‘NBA 2K12’ refines an excellent basketball series
Published: Tuesday, October 25, 2011
Updated: Tuesday, October 25, 2011 02:10
As a basketball fan, this was a rough summer for me. Coming off the heels of one of the best seasons in recent memory, the NBA entered its long-predicted lockout. Seemingly unbridgeable disputes between the players association and the owners concerning revenue splits have led to the cancellation of the first two weeks of the season and it looks as though the entire season may ultimately be in jeopardy. Fortunately, basketball fans can still get a little taste of the NBA this year in the form of 2K Sports' new game, NBA 2K12.
Last year's iteration of the series, NBA 2K11, was lauded as the best basketball game of all time, and quite possibly the best sports game as well. NBA 2K12 picks up right where the series left off, keeping all of the elements that made the 2K11 so successful while also improving it in several important ways. Part of 2K11's success was its intuitive gameplay. The animations were incredibly realistic and synced up well with the controls; players had weight, and it factored into how they played and moved about the court.
NBA 2K12 has continued to refine and hone this element by including more player-specific animations and improving the general physics of the game. The player-specific animations are in particular a nice treat for fans of the game; if you're playing as Dirk Nowitzki, for example, you can employ his signature off-balance, one-footed hook shot and just as in real life, it will miraculously find the basket. Developer Visual Concepts has also put a lot of work into improving post play, and it shows.
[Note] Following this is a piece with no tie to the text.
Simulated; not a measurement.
{"formula": "Ti2CN", "space_group": "P4/mmm", "property": "dilute substitutional solute", "of": {"solute": "Sr", "on_the_site_of": "Ti"}, "method": {"name": "r²SCAN supercell, relaxed in a fixed cell and corrected for its strain", "program": "dft", "known_error": "In pure non-magnetic metals, plain r²SCAN missed 22 measured heats of solution by 0.13 eV on average and up to 0.5, 32 changes of volume by 0.6 Å³ and up to 3.8, with transition metals' the worst, and 18 bindings with a vacancy by 0.07 eV and up to 0.2, and all three heats at saturation were 0.3 to 0.7 eV too high; no compound was checked."}, "notes": ["One atom of Sr took the place of one of Ti in a supercell of 72 atoms that repeats every 9.6 Å, and the atoms were relaxed in the fixed cell. Each of two unlike sites was calculated.", "No site between the atoms was calculated. Each relaxation kept its starting symmetry, so a lower form with less would have been missed. Zero-point motion and the entropy of vibrations are left out.", "An element's sites are numbered in the order in which the structure lists them."], "caution": "Some of these results are doubtful; see the notes after them.", "structure": {"cell": {"a": 3.025, "c": 4.275}, "sites": [["Ti", "1a", 0, 0, 0], ["Ti", "1d", 0.5, 0.5, 0.5], ["C", "1b", 0, 0, 0.5], ["N", "1c", 0.5, 0.5, 0]], "relaxed_in": "r²SCAN", "starting_structure": "an ordered model of a disordered alloy, made by putting other elements into a structure from the Materials Project or the Crystallography Open Database and relaxing it with the learned potential PET-OMat"}, "values": {"replaces": "Ti", "site": ["Ti", "1a", 0, 0, 0], "heat_of_solution_from_its_element_eV": 3.72, "chemical_potential_of_the_replaced_atom_for_that_heat_from_its_element_eV": -2.06, "heat_of_solution_at_saturation_eV": 4.32, "change_of_volume_Å3_per_solute_atom": 13.6}, "ground_state": {"method": "r²SCAN", "program": "dft", "energy_above_hull_meV_per_atom": 6, "magnetic_order": "none"}, "notes_on_the_results": {"notes": ["Its heat of solution on Ti1 is 3.72 eV, counted from fcc Sr (space group Fm-3m, ferromagnetic in r²SCAN, unlike the real metal; the moments lower it by about 8 meV per atom). That is for the growth of the host that favours the solute most, with a chemical potential, counted from the element at 0 K, of −2.06 eV for Ti, in equilibrium with elemental C and solid Ti₃CN₂ from Alexandria. It would be 5.30 eV on Ti2. At saturation the heat on Ti1 is 4.32 eV, with chemical potentials, counted from the elements at 0 K, of 0.00 eV for Sr and −1.46 eV for Ti, in equilibrium with solid Ti₃C₂N from Alexandria and solid SrTiN₂ from the Materials Project. That heat depends on how stable solid Ti₃C₂N really is, for which only a predicted structure was used. The higher that is, the less dissolves there. The other elements' sites weren't calculated, and may be cheaper.", "Relaxing moves the nearest atoms: 2 C by 0.19 Å outwards on average; 4 N by 0.19 Å outwards on average. By the cell's stress and the host's bulk modulus, each atom of Sr would swell the crystal by 13.6 Å³, or 139% of a mean atom's volume. For the fixed cell's strain, 0.15 eV has been taken off its energy there. For so large a misfit, larger cells changed the heats by up to 0.2 eV in our tests. No moment was put on the solute.", "The remaining notes are on the crystal's structure and ground state.", "The crystal lies 6 meV per atom above another structure of this formula, one from our own calculations in space group I4_1/amd."]}, "run_times": {"this_property": ["Choice of a supercell: 3 s on 16 vCPUs (AMD EPYC).", "r²SCAN single point, 7 runs: from 10 s (4 atoms, 3,888 k-points) to 2.9 min (72 atoms, 6×6×6 k-mesh) on 16 vCPUs (AMD EPYC), summing to 7.7 min.", "r²SCAN relaxation in a fixed cell, 4 runs (72 atoms, 3×3×3 k-mesh): from 30 s (4 steps) to 49 s (7 steps) on 16 vCPUs (AMD EPYC), summing to 2.8 min.", "Together these used 2.8 vCPU-hours.", "Its runs, timed or not, include those on the perfect crystal, but not any shared ones behind its elements' energies and its competing phases."]}}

The post game is far more robust and includes a wide array of new moves that are mapped to the controller in such a way that they feel natural and give the player complete control.
Along with the superior gameplay, 2K12 also boasts improvements in presentation. Character models look even better than in the previous game, and fans of the NBA should instantly recognize their favorite players. The game is clever with camera angles, player introductions and commercial spots that all add to the feeling that the player is watching a nationally televised game. Kevin Harlan and Clark Kellogg, who both broadcast in real life, return as the game's broadcasters along with newcomer Steve Kerr, a five-time NBA champion who has done voice work on other basketball videogames. Some dialogue is taken from previous games, but there is plenty of new banter and trivia, which adds a lot to the game. The commentators respond not just to what's going on in the game, but also refer to the general progression of the season, which adds a lot to the game's realism.
The game's several play modes feature significant advancements as well, from the ability to take Association mode online and compete in a league with your friends to the vast improvements in My Player mode, which include the elimination of the tedious Development League games of 2K11 and the new salary your player earns. These can be spent on training camps and signature moves. 2K12 also boasts an all-new NBA's Greatest mode, which lets gamers take control of 15 of the greatest NBA teams of all time including Michael Jordan's championship Chicago Bulls, the '88 to '89 "Bad Boy" Pistons and Magic Johnson's "Showtime" Lakers. Each of these 15 teams is paired up against rival teams from that era and as players win each game, they gain access to both teams and their players in the Quick Game mode. This allows players to match up teams across all eras of the game's great history; if you've ever wanted to pit MJ against King James or Shaq against Dwight Howard, now you can. This feature is absolutely brilliant and gives gamers a reason to pick up 2K12 despite the lack of an NBA season.
If I had one critique for 2K12, it would be regarding the ratings the game assigns to certain players. Ranking players is never easy and almost always sure to cause some disagreement, so I'm willing to give 2K12 a little leeway here. I'm not sure that Rudy Gay is better than Blake Griffin, but it's close, so I'll give 2K12 the benefit of the doubt. However, some of these rankings just seem obviously wrong. There's simply no way Amar'e Stoudemire should be ranked higher than Nowitzki. Nowitzki just single-handedly led his Mavericks to a championship against the Miami Heat. Meanwhile, Stoudemire couldn't get the Knicks past the first round of the playoffs, and that was with the help of superstar Carmelo Anthony, who also for some reason ranks higher than Nowitzki. Fortunately, the game does allow players to change the ratings of players in the game, but it would have been nice to have more accurate ratings as the default.
Despite this minor complaint, NBA 2K12 replaces its predecessor as the best basketball game of all time. It's a shame that 2K12 won't get the game of the year consideration it deserves simply because it's a sports game, but it is definitely at the top of my list. I give NBA 2K12 a 9.75/10.